LED settings - Color order/swap illogical?

I was setting up the new GOVEE Outdoor Permanent Lights 2 (WS2814A Chip, physically confirmed) last night and really got confused with the Color Order/Swap behaviour.

So what works is Color Order BGR, Swap G&W

However, this makes no sense because
Selecting BGR with no swap has G and R working correctly, it is Blue swapped with White at that stage, but you need to swap G/W in WLED for it to work correctly.

This is surely incorrect?

The chip datasheet says the order is RGBW (sent in that order, high byte first)… so even if I presume some endian order on WLEDs behalf, I can’t figure out any context which explains the behaviour.

As an aside, maybe the color order/swap fields could be deprecated and instead just have a number of drop downs for ‘order’ instead, the number of drop downs and the options could be dynamically set according to the chip selected…

e.g. if you select SK6812/WS2814, you would get 4 drop downs (labelled 1,2,3,4) under a heading ‘order’ and each drop down will have R,G,B,W as an option, prefilled with 1 = R, 2 = G, 3 = B, 4 = W which matches the datasheet…
This means that through simple logic, you can set the colour to Red, if that physically appears blue, then you go to the Order 1 drop down and change it from Red to Blue… this would give a simple process for people to deal with non-default configurations with minimal logic required.

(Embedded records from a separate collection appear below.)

DFT results

At the r2SCAN level, hexagonal YPtSn (P63mc) shows a heat of formation of -1.13 eV/atom.
According to LDA, BaSr2CaSe4 (P2/m) (remark: doubtful) has a me* of 0.39 m₀.
At the r2SCAN level, tetragonal LaZn3Ga (I4mm) shows a heat of formation of -0.49 eV/atom.
At the LDA level, orthorhombic NbAu2 (Immm) shows a density of electronic states g(E) within roughly 0.2 eV on either side of the Fermi level of 0.587 states/eV per atom and a Fermi velocity averaged over the Fermi surface of 3.818 10⁵ m/s.
At the r2SCAN level, K3Sc3Se2STe3 (Cm) shows an average volume per atom of 28.6 Å3/atom.
At the LAK level, AgNi4Zn5 (P4/mmm) (remark: doubtful: it includes the strain energy of another functional's geometry) shows a heat of formation of -0.12 eV/atom.
According to r2SCAN, hexagonal HfZrTiN3 (P63mc) has a resistivity ρ at 300 K of 24.0 μΩ·cm.
According to PBEsol, orthorhombic HfCuIn (Immm) has a heat of formation of -0.14 eV/atom.
At the PET-OMat-S (machine-learned potential) level, rhombohedral ordered MoGe0.5Sn0.5 (R-3m) shows an average volume per atom of 22.4 Å3/atom.
According to EAM (force field), Pd2Ag2Al (I4/mmm) (+1.5% shear strain between [100] and [001]) (remark: doubtful: it relaxed to a cell whose proportions differ from the given one's by over 8%) has an energy difference ΔE with respect to the unstrained lattice of 0.605 meV/atom and a τ of 0.801 GPa.
According to PBEsol, tetragonal RhCu4Al5 (P4/mmm) has a heat of formation of -0.36 eV/atom.
At the HSE06 level, cubic ordered Ba0.5Ca0.5NbO3 (Fm-3m) (at 7.5 GPa) shows an average volume per atom of 12.7 Å3/atom.
At the PBEsol+DMFT level, Lu2WMo (P4mm) shows a highest long-lived on-site d-electron moment in the paramagnetic (PM) phase of 0.057 Bohr magnetons, a max. instantaneous d moment of 1.734 Bohr magnetons and an effective mass enhancement of 1.026.
At the PET-MAD-S 1.6 (machine-learned potential) level, In3GaAlP5 (R3m) (remark: without LO-TO splitting) shows an ω_max(Γ) of 445 1/cm.
At the GFN1-xTB (tight binding) level, orthorhombic V3C2N (Immm) shows an average volume per atom of 8.6 Å3/atom.
According to r2SCAN, orthorhombic LaNi2PC (Cmcm) (remark: without LO-TO splitting) has an ω_max(Γ) of 656 1/cm.
At the B3PW91 level, FeSi-type RuGe (biaxially strained by +1.5% in the (111) plane) (remark: doubtful) shows a calculated smallest direct gap of 1.074 eV. When unstrained RuGe (B20 cubic, P213) is measured, the band gap is 0.15 eV (ceramic, electrical resistivity).
At the MACE-MPA-0 (machine-learned potential) level, tetragonal Ta2W2Ti (I4mm) (remark: without LO-TO splitting) shows an ω_max(Γ) of 234 1/cm.
According to r2SCAN, orthorhombic Hf2NiSi2 (Immm) has an average volume per atom of 15.4 Å3/atom.
At the r2SCAN+D3(BJ)-ATM level, rhombohedral ordered Ga0.4Sc0.6N (R3m) (using the Ga2Al3N5 cell parameters) shows a calculated bandgap of 3.32 eV.
At the PBEsol level, orthorhombic Ti3V3MoW2Co3 (Imm2) shows a compression modulus of 221 GPa.
At the PET-OMAD-S (machine-learned potential) level, In3Al2N5 (I-4m2) shows a compression modulus of 156 GPa.
According to r2SCAN+D3(BJ), ZrSnPt3Se10 (P3m1) (at 1.5 GPa) (remark: without LO-TO splitting) has an ω_max(Γ) of 271 1/cm.
According to r2SCAN+D3(BJ), trigonal TiZrPtS6 (P3m1) has a compression modulus of 44 GPa.
According to PBEsol, hexagonal PbZnSSe (P63mc) has a static k value of 11.5.
According to GFN1-xTB (tight binding), tetragonal ordered In0.6Ga0.4P (I-4m2) has a modulus of rigidity (Hill average) of 30.96 GPa, a modulus of elasticity (Hill average) of 81.23 GPa, a second-order elastic constant C11 of 118.7 GPa, a second-order elastic constant C12 of 38.29 GPa, a second-order elastic constant C13 of 58.05 GPa and a second-order elastic constant C33 of 100.8 GPa.
According to PET-OMAD-S+D3(BJ) (machine-learned potential), double perovskite LiLa2NbO6 has an average volume per atom of 12.7 Å3/atom.
At the PBEsol level, MgGa2Se4 (I-42m) shows a heat of formation of -0.74 eV/atom.
At the HSE06 level, hexagonal Ti3C2P (P63/mmc) shows a density of electronic states g(E) within roughly 0.4 eV on either side of the Fermi level of 0.275 states/eV per atom.
At the PBEsol level, hexagonal Li6AsBi (P-6m2) shows an average volume per atom of 18.1 Å3/atom.
According to HSE06, Sr2Pd (I4/mmm) has a second-order elastic constant C13 of 9.01 GPa, a second-order elastic constant C33 of 37.50 GPa, a second-order elastic constant C44 of 8.77 GPa, a polycrystalline Poisson's ratio ν (Hill average) of 0.275, an aggregate compressional wave velocity VP of 2.936 km s⁻¹ and a transverse sound velocity vt of the polycrystalline aggregate of 1.636 km s⁻¹.
According to r2SCAN, ZrCoNiSi2 (I-4m2) (-2% uniaxial strain along [001]) has an average volume per atom of 13.5 Å3/atom.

Calculated properties

BaCu4As2 (R-3m) by WC (remark: doubtful: it includes the strain energy of another functional's geometry) → formation energy -0.34 eV/atom
Hg4ZnSe2Te3 (R3m), (11-20)-oriented surface, 6.6 Å thick film by HSE06 → calculated smallest direct gap 1.553 eV
NbAu4 (I4/mmm) by r²SCAN+SOC → density of states within about 0.2 eV of the Fermi level 0.478 states/eV per atom
TiFe3C (Pm-3m), neutral C-site vacancy, 35-atom supercell by PBEsol → density of states within about 0.4 eV of the Fermi level 0.925 states/eV per atom
Mg2Cd2STe3 (Cm), (010)-oriented surface, 6.7 Å thick film by HISS (remark: doubtful: it includes the strain energy of another functional's geometry) → surface energy 0.37 J/m2
Ti5TaIn4 (P4/mmm) by r²SCAN+D3(BJ)-ATM → density of states within about 0.2 eV of the Fermi level 0.838 states/eV per atom
CdZn3S3Se (Pma2), neutral Zn-site vacancy (next to 3 S and 1 Se), supercell size: 32 atoms, reference: pure elements by r²SCAN+rVV10 → formation energy 4.23 eV
FeCo5Pt6 (P4/mmm), Mn-for-Co substitution (site 2 of 3), doped with 20% manganese by AM05 → density of states within about 0.4 eV of the Fermi level 1.090 states/eV per atom, spin polarisation near the Fermi level -47.33 %, net spin moment of the cell 16.49 μB, largest spin moment on one atom 3.467 μB
Ag2Ga2STe3 (C2), neutral antisite S on the Te sublattice (site 1 of 2), 32-atom supercell by r²SCANh → calculated widest gap near the Fermi level 1.440 eV, calculated gap between filled and empty levels 1.440 eV
HfCrFeAl (F-43m), neutral antisite Al on the Hf sublattice, 32-atom supercell by PBEsol → net spin moment of the cell 23.05 μB, largest spin moment on one atom 2.519 μB
Nb2Mo (I4/mmm) by PBEsol → volume 16.7 Å³/atom
ZrPdAg (I4mm), (100)-oriented surface, 8.7 Å thick film by rev-vdW-DF2 (remark: doubtful: it includes the strain energy of another functional's geometry) → surface energy 2.12 J/m2
HfSn3S7Te (P3m1), In-for-Hf substitution, 1 in every 4 substituted by optB86b-vdW → density of states within about 0.4 eV of the Fermi level 0.234 states/eV per atom
Lu2Ni2In (P4/mbm), (100) surface, 10.8 Å film by r²SCAN+SOC (remark: doubtful) → density of states within about 0.2 eV of the Fermi level 0.612 states/eV per atom
InGa2AsSb2 (Imm2) by HSE06 → calculated widest gap near the Fermi level 0.654 eV, calculated gap between filled and empty levels 0.654 eV
Y4InS2 (P21/m), neutral S interstitial, 28-atom cell, from the pure elements by SevenNet-0 (machine-learned potential) → formation energy -2.88 eV
SrCaAu2Ga2 (P-3m1), (11-20)-oriented surface, 4.6 Å thick film by r2SCAN → work function 3.29 eV
IrSiTe (P21/c) by r2SCAN → hole mass (harmonic mean over directions) 0.358 m_e
Cu3Sn2Bi (P63/mmc) by r2SCAN → density of states within about 0.4 eV of the Fermi level 0.385 states/eV per atom
PdNi4Cu4 (I4/mmm), (110)-oriented surface, 10.7 Å thick film by MS-B86bl → net magnetic moment 0.33 μB/atom
Ti2RhC (R-3m), N-for-C substitution, 1 in every 7 substituted by r²SCAN+SOC → density of states within about 0.4 eV of the Fermi level 0.613 states/eV per atom
LaIrSn (P31m) by r²SCAN+SOC → density of states within about 0.4 eV of the Fermi level 0.544 states/eV per atom
LaScC (Pmmn), Y substituting for La, 1 in 12 by AM05 → density of states within about 0.4 eV of the Fermi level 0.960 states/eV per atom
SrLaAu3 (Cmcm), (001)-oriented surface, 9.1 Å thick film by HSE06 (remark: doubtful: it includes the strain energy of another functional's geometry) → surface energy 0.81 J/m2
CuAsSe2, (100) surface slab, slab thickness of about 8 Å, indexed in the ordered cell, As atoms nearest the surface replaced with P by LDA → electron affinity 4.93 eV
YRe4Si2 (P42/mnm), (001)-oriented surface, 4.1 Å thick film by HSE06 → calculated band gap 0.00 eV
Pd2Co8Ni (C2/m) by PBEsol → volume 11.3 Å³/atom
Cu2SnP2 (P-3m1), (10-11)-oriented surface, 11.8 Å thick film by r2SCAN → work function 4.53 eV
Mg5VO6 (C2/m), (010)-oriented surface, 13.4 Å thick film by r²SCAN+D3(BJ)-ATM → largest spin moment on one atom 2.373 μB
cubic PdSe2, Y-for-Pd substitution, 1 in every 8 substituted by MS0 → density of states within about 0.4 eV of the Fermi level 0.533 states/eV per atom
T′-La4Ni3O8 by optB88-vdW → density of states within about 0.4 eV of the Fermi level 0.292 states/eV per atom
Y6MnSn2 (P-62m), (10-10)-oriented surface, 7.0 Å thick film by optB88-vdW → density of states within about 0.2 eV of the Fermi level 0.859 states/eV per atom, spin polarisation near the Fermi level -21.74 %, largest spin moment on one atom 2.781 μB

Formula & Symmetry & System & Theory & Remark & Result & experiment \\
\hline
VSe$_{2}$ (vanadium(IV) selenide) & #136 & - & LDA & - & near-Fermi-level density of states (DOS, window half-width ≈ 0.2 eV) 0.919 states/eV per atom; max. atomic spin moment m$_{s}$ 0.000 μB; spin polarisation in the vicinity of the Fermi level 8.25 % & - \\
ZnCd3STe3 & R3m & - & HSE06 & - & cell volume per atom 31.1 Å³ per atom & - \\
RbLiTe & P4/nmm & - & PET-OMat-S (machine-learned potential) & - & elastic stiffness c44 8.48 GPa; Poisson's ratio ν$_{H}$ in the Hill approximation 0.251; longitudinal wave velocity of the polycrystalline aggregate 2.928 km s⁻¹; polycrystalline transverse sound velocity 1.688 km s⁻¹; Debye temperature Θ$_{D}$ from the average sound velocity 174.1 K & - \\
Cd$_{5}$Be$_{3}$Se$_{4}$Te$_{4}$ & #160 & - & PBEsol & doubtful: the gap is so narrow that the bands may be inverted & hole eff. mass (directional harmonic avg.) 0.246 m_e & - \\
Hf3S4Se2 & P3m1 & - & evGW0@r2SCAN & - & calculated band gap 1.71 eV & - \\
YSH & #194 & +2% (11$\bar{2}$0) biaxial strain, out-of-plane dimension fixed & HSE06 & - & calculated E$_{g}$ (direct) 2.902 eV; strain energy per atom 8.420 meV per atom; average in-plane normal stress (+ tensile, − compressive) 4.282 GPa & - \\
RbLiCdS$_{2}$ & #119 & - & PET-MAD-S 1.6+D3(BJ) (machine-learned potential) & - & bulk modulus 29 GPa & - \\
PbBe2ZnSe4 & Pm & - & HSE06 & without LO-TO splitting & highest-frequency Γ mode without LO–TO splitting 493 1/cm & - \\
MoCo3 & Pmmn & - & AM05 & doubtful: it includes the strain energy of another functional's geometry & ΔH$_{f}$ -0.08 eV/atom & MoCo3 (P63/mmc): formation enthalpy = -21.2 kJ/mol (298 K, solid-electrolyte emf data) \\
Gd2Co2Si5Ge & Amm2 & - & PBEsol & - & bulk modulus 128 GPa & - \\
ottemannite ditin trisulfide & #62 & -1% (001) biaxial strain & rVV10 & - & cell volume per atom 24.3 Å³ per atom & unstrained Sn2S3 (Pnma): volume = 23.28 Å³/atom (diffraction) \\
HfRu2In & Fm-3m & - & r2SCAN & - & unit cell dimension a 6.422 angstrom; mass density 12.42 g/cm3; mean nearest-neighbour (NN) spacing 2.781 angstrom & - \\
SrCaZr$_{2}$O$_{6}$ & #44 & - & rigid-ion Morse (force field) & - & bulk modulus 174 GPa & - \\
Te & R-3 & at 1 GPa & PET-OMAD-S (machine-learned potential) & without LO-TO splitting & highest-frequency Γ mode without LO–TO splitting 128 1/cm & Te (phase not stated) at ambient pressure: highest zone-centre phonon = 142 cm⁻¹ (single crystal, 300 K, transverse mode, E perpendicular to c, infrared reflectivity oscillator fit) \\
GaAl$_{4}$BN$_{6}$ & #8 & - & PET-MAD-S 1.6 (machine-learned potential) & without LO-TO splitting & highest-frequency Γ mode without LO–TO splitting 979 1/cm & - \\
CsCl-type AuMg & - & - & HSE06 & - & calculated band gap 0.00 eV & - \\
CaLa2Zn & P4/mmm & - & PBEsol & - & near-Fermi-level density of states (DOS, window half-width ≈ 0.2 eV) 1.132 states/eV per atom; average Fermi velocity 2.453 10⁵ m/s; G$_{VRH}$ 16.33 GPa; polycrystalline Young's modulus (Hill) 40.88 GPa; elastic stiffness c11 52.22 GPa; elastic stiffness c12 27.45 GPa & - \\
wurtzite germanium carbide & #186 & - & PET-OMAD-S (machine-learned potential) & - & bulk modulus 177 GPa & - \\
SrSi$_{4}$O$_{9}$ & #188 & - & rigid-ion Morse (force field) & - & G$_{VRH}$ 26.89 GPa; polycrystalline Young's modulus (Hill) 75.09 GPa; elastic stiffness c11 185.0 GPa; elastic stiffness c12 60.59 GPa; elastic stiffness c13 83.37 GPa; elastic stiffness c33 292.6 GPa & - \\
MoPt$_{2}$ & #139 & cell parameters taken from TaPt$_{2}$ & GAM & doubtful: the average over energy may be far from the value at the Fermi level itself, and can even change the other way & near-Fermi-level density of states (DOS, window half-width ≈ 0.2 eV) 0.981 states/eV per atom & - \\
Rh3CuNi4 & P4/mmm & - & LDA & - & near-Fermi-level density of states (DOS, window half-width ≈ 0.2 eV) 1.831 states/eV per atom; max. atomic spin moment m$_{s}$ 0.000 μB & - \\
Ti (titanium) & #223 & - & TM & - & near-Fermi-level density of states (DOS, window half-width ≈ 0.2 eV) 2.082 states/eV per atom; spin polarisation in the vicinity of the Fermi level -21.79 %; max. atomic spin moment m$_{s}$ 0.527 μB & - \\
Pd$_{3}$InSnBi & #146 & - & MACE-MPA-0 (machine-learned potential) & - & G$_{VRH}$ 8.53 GPa; polycrystalline Young's modulus (Hill) 24.58 GPa; elastic stiffness c11 72.50 GPa; elastic stiffness c12 65.23 GPa; elastic stiffness c13 82.30 GPa; elastic stiffness c33 111.0 GPa & - \\
SrPtGa2Si & I4mm & - & PBEsol & - & bulk resistivity × MFP, basal plane 12.22 10⁻¹⁶ Ω m²; ρ$_{0λ}$ along c 14.35 10⁻¹⁶ Ω m²; Poisson's ratio ν$_{H}$ in the Hill approximation 0.327; longitudinal wave velocity of the polycrystalline aggregate 4.128 km s⁻¹; polycrystalline transverse sound velocity 2.092 km s⁻¹; Debye temperature Θ$_{D}$ from the average sound velocity 259.8 K & - \\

I have the same issue for my FW1906 strip. Each manufacturing of the Ledstrip can make its own mapping. So you should pic the colour order according to the Ledstrip not the led-IC.

The mind boggles as to what electronics engineer picks up a data sheet with OUT R, OUT G, OUT B, OUTW and deliberately mixes those up to the individual LED elements… :slight_smile:

It depends on the coding of the IC and the layout of the Ledstrip (optimal routing of the copper lines). The strips i have use an ic with R1,G1,B1,R2,G2,B2. So you can choose were you want to put RGB and the two white channels.
The final design is ugly from a logical point of view. Green, not used, warm white, white, Blue, Red.
So the easy way is to map the 5 options to the IC ports in WLED when you test your ledstrip.